So been digging into the code and started implementing things with the stm8.
It probably mostly depends on whether the hardware can manage all of the CIC timing without the CPU involvement, and the CPU "just" needs to calculate the next bit and next time.
Assuming my analysis of segher's disassembly holds true, my idea of simply outputting the next bit anytime during the 79usec between bit exchanges removes the CPU from time sensitive involvement.
I've found this plan to output data early won't work. Even though in segher's disassembly, the lock only verifies the Key's Data output once every 79usec, my console is checking it twice. I've shifted the key's output around to determine the thresholds. The Lock appears to check that the Key's data out is low 6cyc/usec prior to setting it's output (Lock Data in). This agrees with the tengen disassembly where data input is checked low 5/6cyc before setting Data out; if data in is high it dies/panics.
Segher doesn't seem to mention which of the two NTSC CIC's his disassembly is for perhaps it's a 6113, and the one in my console is probably a 3193. I haven't bothered to take a screwdriver to my console to confirm. One of the few posts
that kevtris didn't delete from the RE thread reports that the only combo of 6113/3193 as lock/key that doesn't work is when 6113 is used as the lock, and the 3193 is used as the key. Perhaps this extra Data input check requiring data to be low has something do to with it.
Beyond that, since segher's disassembly is now fairly safe to assumed to not be the code running on my consoles; that may explain why I don't see the Lock setting Data out for ~9cyc immediately after reset as shown in segher's disassembly.
I was able to determine that there is a roughly 6.7usec window of when the key must transition from low to high when outputting a logic 1. Using the rising edge of Lock Dout as a reference:
-Key Dout must be low 4.9usec beforehand.
-Key Dout must be high 1.8usec afterwards for a logic 1 bit transfer.
-After the transfer, the key is able to leave it's output high all the way up until ~5.5usec before the next bit transfer.
So that's not necessarily terrible news, as a 6.7usec time allowance equates to 26 mcu cycles when running at 4Mhz, and 107 cycles when running at 16Mhz. So there's some hope for servicing the CIC LOCK, and NES CPU both during a single 6usec window of time esp when running at higher frequencies.

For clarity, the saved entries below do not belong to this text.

At the r²SCAN+rVV10 level, Ba₈(BrO₃)(O₂)₂Br₁₁ (Cm) shows a V/N of 28.6 A^3/atom.
At the r²SCAN level, K2Pt (I4/mcm) shows a mass per unit volume of 4.77 g/cm3, a cohesive energy of 2.47 eV per atom and a Fermi-level density of states of 0.419 per eV per atom.
According to r²SCAN, α-B2O3 (P3121) has a mass per unit volume of 2.53 g/cm3, a formation energy with respect to competing phases of -1885 meV per atom and a cohesive energy of 6.69 eV per atom. In the lab, B2O3 (P3121) shows a density of 2.56 g/cm³ (B2O3-I (hexagonal)) and a cohesive energy of 6.4718 eV per atom (hexagonal, 0 K).
At the r²SCAN level, LiCaAl₄ (F4̄3m) shows a total solar absorptance of a smooth, flat surface of 30 %, a Q_LSP (−ε′/ε″) at 300 nm of 1.00, a reflectance at 300 nm of 64 %, a luminous transmittance in daylight (10 nm film) of 32 % and a polarised reflectance contrast ΔR at 300 nm of 0 points.
At the r²SCAN+rVV10 level, lithium indium telluride (P3m1) shows a formation energy from the elements of -0.64 eV per atom.
At the r²SCAN+U level, Li₂VO₃ (Fddd) shows a net magnetic moment μ of 0.00 μB per atom.
At the r²SCAN+rVV10 level, K₅CuAs₂ (P6₃/mmc) shows a computed Kane energy at the minimum direct band gap of 0.00 eV.
According to r²SCAN, NaPd₇H₂ (Fm3̄m) has a computed band gap of 0.00 eV.
At the GGA-PBEsol level, HfTiSi (I4/mmm) shows a mass per unit volume of 8.44 g/cm3 and a Fermi-level density of states of 0.90 per eV per atom.
At the HSE level, Ga₃AlN₄ (Pmm2) shows a computed smallest valence-to-conduction band separation at the same k-point of 3.54 eV, a mass per unit volume of 5.45 g/cm3 and a formation energy with respect to competing phases of 15 meV per atom. When Ga3AlN4 (alloy, P63mc) is measured, the band gap is 3.95 eV (film, 106 nm, 300 K, spectroscopic ellipsometry).
According to r²SCAN, CsI₂O₅F (Cm) has an ε∞ (r2SCAN) of 3.14.
According to GGA-PBEsol, SrMo₂N₂ (P3̄m1) has a mass per unit volume of 7.90 g/cm3 and a Fermi-level density of states of 0.32 per eV per atom.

Calculated properties

| Crystal | Symmetry | Case | Theory | Remark | Result |
|---|---|---|---|---|---|
| orthorhombic Pb5Sn3S8 | Pmm2 | neutral sulfur vacancy defect (site 2 of 6), 32-atom simulation cell | SCAN0 | doubtful: the cells may differ in a second way, such as a distortion that only some of them made, so their differences needn't come from the stated change | computed largest eigenvalue gap in the neighborhood of the Fermi level 1.026 eV; computed electronic gap between occupied and empty levels 1.026 eV |
| MgInSnBi | P4mm | - | DFT (LDA) | doubtful: it includes the strain energy of another functional's geometry | formation energy from the elements -0.1 eV atom⁻¹ |
| monoclinic RuRhCrFeP4 | Pm | - | MACE-MPA-0 (machine-learned potential) | - | VRH shear modulus G 83.47 GPa; Young's modulus (Voigt–Reuss–Hill average) 214.3 GPa; largest normal-mode wavenumber at the simulation cell's Brillouin-zone center 378.6 1/cm; energy relative to the composition-weighted average of RuRhFe2P4 and RuRhCr2P4 in their Pm forms 8.052 meV atom⁻¹; Hill-averaged Poisson ratio 0.283; isotropic aggregate V_P 6.256 km s⁻¹ |
| tetragonal scandium oxyorthosilicate | I41/amd | - | MACE-MPA-0 (machine-learned potential) | - | single-crystal elastic constant C44 83.97 GPa; Hill-averaged Poisson ratio 0.270; isotropic aggregate V_P 9.144 km s⁻¹; polycrystalline transverse sound velocity 5.134 km s⁻¹; Debye temperature from elastic constants 728.4 K |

Calculated properties

Q: What does LAK on r²SCAN geometries give for an O atom (bonded to 1 In, 1 Ga and 2 Zn at 1.85 to 2.51 Å) in amorphous InGaZnO4 with a low mass density of 5.24 g cm⁻³ (pristine structure from quench run 6) (remark: such values missed their lab check; a learned potential made the glass)?
A: The quadrupole coupling C_Q of ¹⁷O is 1.44 MHz.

compound & system & functional & remark & result \\
\hline
O-site F dopant in low-density a-InGaZnO₄ (4.75 g/cc) & at an O site originally bonded to Ga at 1.82 Å, In at 2.07 Å, In at 2.17 Å & HSE06 (relaxed in HSE06) & a learned potential made the glass; not checked against measurements; one site in one model & (+1/-1) thermodynamic transition level below the conduction band edge 0.12 eV \\
amorphous phase of TiSi₂O₆ & reaction Ti-O + H2O → Ti-OH + H-O of one molecule with one Ti-O bond, at one 2.18 Å bond picked for a low transition state and for a low product, with the attacked Ti bonded to 6 O, and the leaving O to 3 Ti at angles of 92° and 98° to the bond & transition-state theory on r²SCAN+rVV10 & not checked against measurements; a learned potential made the glass; other bonds change too; the search is unsure in glasses with a metal; no tunnelling or back reaction & log10 rate coefficient (s⁻¹, molecule already at the bond, 400 °C) 9.9; log10 per-bond rate (s⁻¹, equilibrated with 1 bar of gas, 400 °C) 9.0; log10 rate coefficient (s⁻¹, molecule already at the bond, 900 °C) 11.3; log10 per-bond rate (s⁻¹, equilibrated with 1 bar of gas, 900 °C) 7.2 \\
bare GaN(10-10) & surface Ga atom (bonded to 3 N, and to N of the adsorbate; level with the adsorbate-free surface's top heavy atom; Ga-N 1.87 to 1.98 Å, Ga-adsorbate N 2.04 Å; one of 2 alike) beside the adsorbed product of the step Hf(NMe2)4 → Hf(NMe2)3* + NMe2*, coverage 1.01 per nm² & HSE06 ΔSCF on r²SCAN+rVV10 geometries & its lab check passed, but had no case like this; its calibration, in a metal, may not carry over; the product may have lower forms & Ga 2p3/2 XPS peak position on a binding-energy scale zeroed at the adsorbate-free surface's vacuum level and calibrated with one measured line 1121.63 eV \\
zero-bias junction of w-AlN(0001) with C-terminated TiC(111) on both sides & 8 cation planes thick, rock-salt TiC strained to fit the film, abrupt single-domain model & PBEsol on r²SCAN+rVV10 geometries & the same calculation in r2SCAN+rVV10 missed its lab check; includes any change in the interface's bonding & n-type Schottky barrier for P away from the electrode relative to P toward it -2.42 eV \\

DFT results

1. KInMo₂O₈ (#148): DFT-HSE06 calculated lowest direct bandgap 5.41 eV
2. Cr₂Mn₃Ni₉P₇ (#174): DFT-r2SCAN calculated E_gap 0.00 eV
3. TaMnBe (#74): DFT-r2SCAN heat of formation -0.15 eV per atom
4. MnCl (P63/mmc): r²SCAN+U maximum on-site magnetic moment 4.48 μ_B, magnetic polarization J 0.00 T, energy of the lowest non-ferromagnetic order relative to the ferromagnetic state -76 meV per magnetic atom
5. CaTa₂O₆ (#36): DFT-r2SCAN atomic volume 12.6 A^3/atom [lab value: CaTa2O6 (Pnma): volume 12.41 Å³/atom (diffraction)]
6. Y₃Co₂Se₂ (#166): DFT (LDA) heat of formation -1.24 eV per atom
7. BaYMn₄P₄ (#123): DFT-r2SCAN maximum on-site magnetic moment 3.33 μ_B, magnetic polarization J 0.00 T, modulus of the electron spin polarization P(EF) 0.0 %, energy of the lowest non-ferromagnetic order relative to the ferromagnetic state -195 meV per magnetic atom
8. Si₃KrO₆ (#141): DFT-r2SCAN heat of formation -2.63 eV per atom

While working on my stm8 implementation, I realized there is a rather vital feature that is necessary from a mcu being dual tasked by the CIC and NES CPU. It's a feature that's not available on most AVR's, I'm not sure about PICs as I'm not as familiar with them. If the CIC 4Mhz clock is to be used as a source for the mcu core, the mcu needs to have the ability to switch to it's internal oscillator in application. Because one can't count on there always being a 4Mhz cic clock on toploader and clone consoles. On most AVR's the clock is selected via fuse bits which can't be modified by the application code (an external programmer is needed). So in that situation you'd have no choice but to only run the mcu core off the internal oscillator to keep NES CPU services functional. Perhaps one method around this would be to use the 4Mhz CIC clock to feed a counter input instead.
The stm8 is rather flexible with it's clock source selection and will even switch itself back to the internal oscillator if the external clock source is to fail. It always starts up on the internal osc, and all clock selection modes are available to be programmed in application.
One thing I'm finding to be a bit of an annoyance with the stm8 is cycle counting the instructions with it's 3 stage pipeline isn't very straight forward. Extra cycles get added beyond the execution cycle count when the instruction prefetch buffer needs to be flushed, etc. It also seems alignment of my instructions also has an effect presumably due to the 32Byte prefetch buffer size. I've found the most practical means to ensure proper cycle counting is to verify my 'estimates' with actual measurements with the logic analzer. Then tweak as necessary and ensure that all conditional variances are verified as well before moving on to next operation. So that's a bit annoying but seems to be stable thus far after lots of tweaking and verification.
So far I've captured the stream ID, and output the first 15 transfer bits successfully. Now the challenge of properly timing the mangle calculation. If the cycle counting gets to be too much of a headache I might just switch over to running only on the internal 16Mhz oscillator and using timer counters and interrupts to handle all the timing as I envisioned for a dual tasked version. Shouldn't be too hard to correct for drift by sampling the Lock's output once per transaction.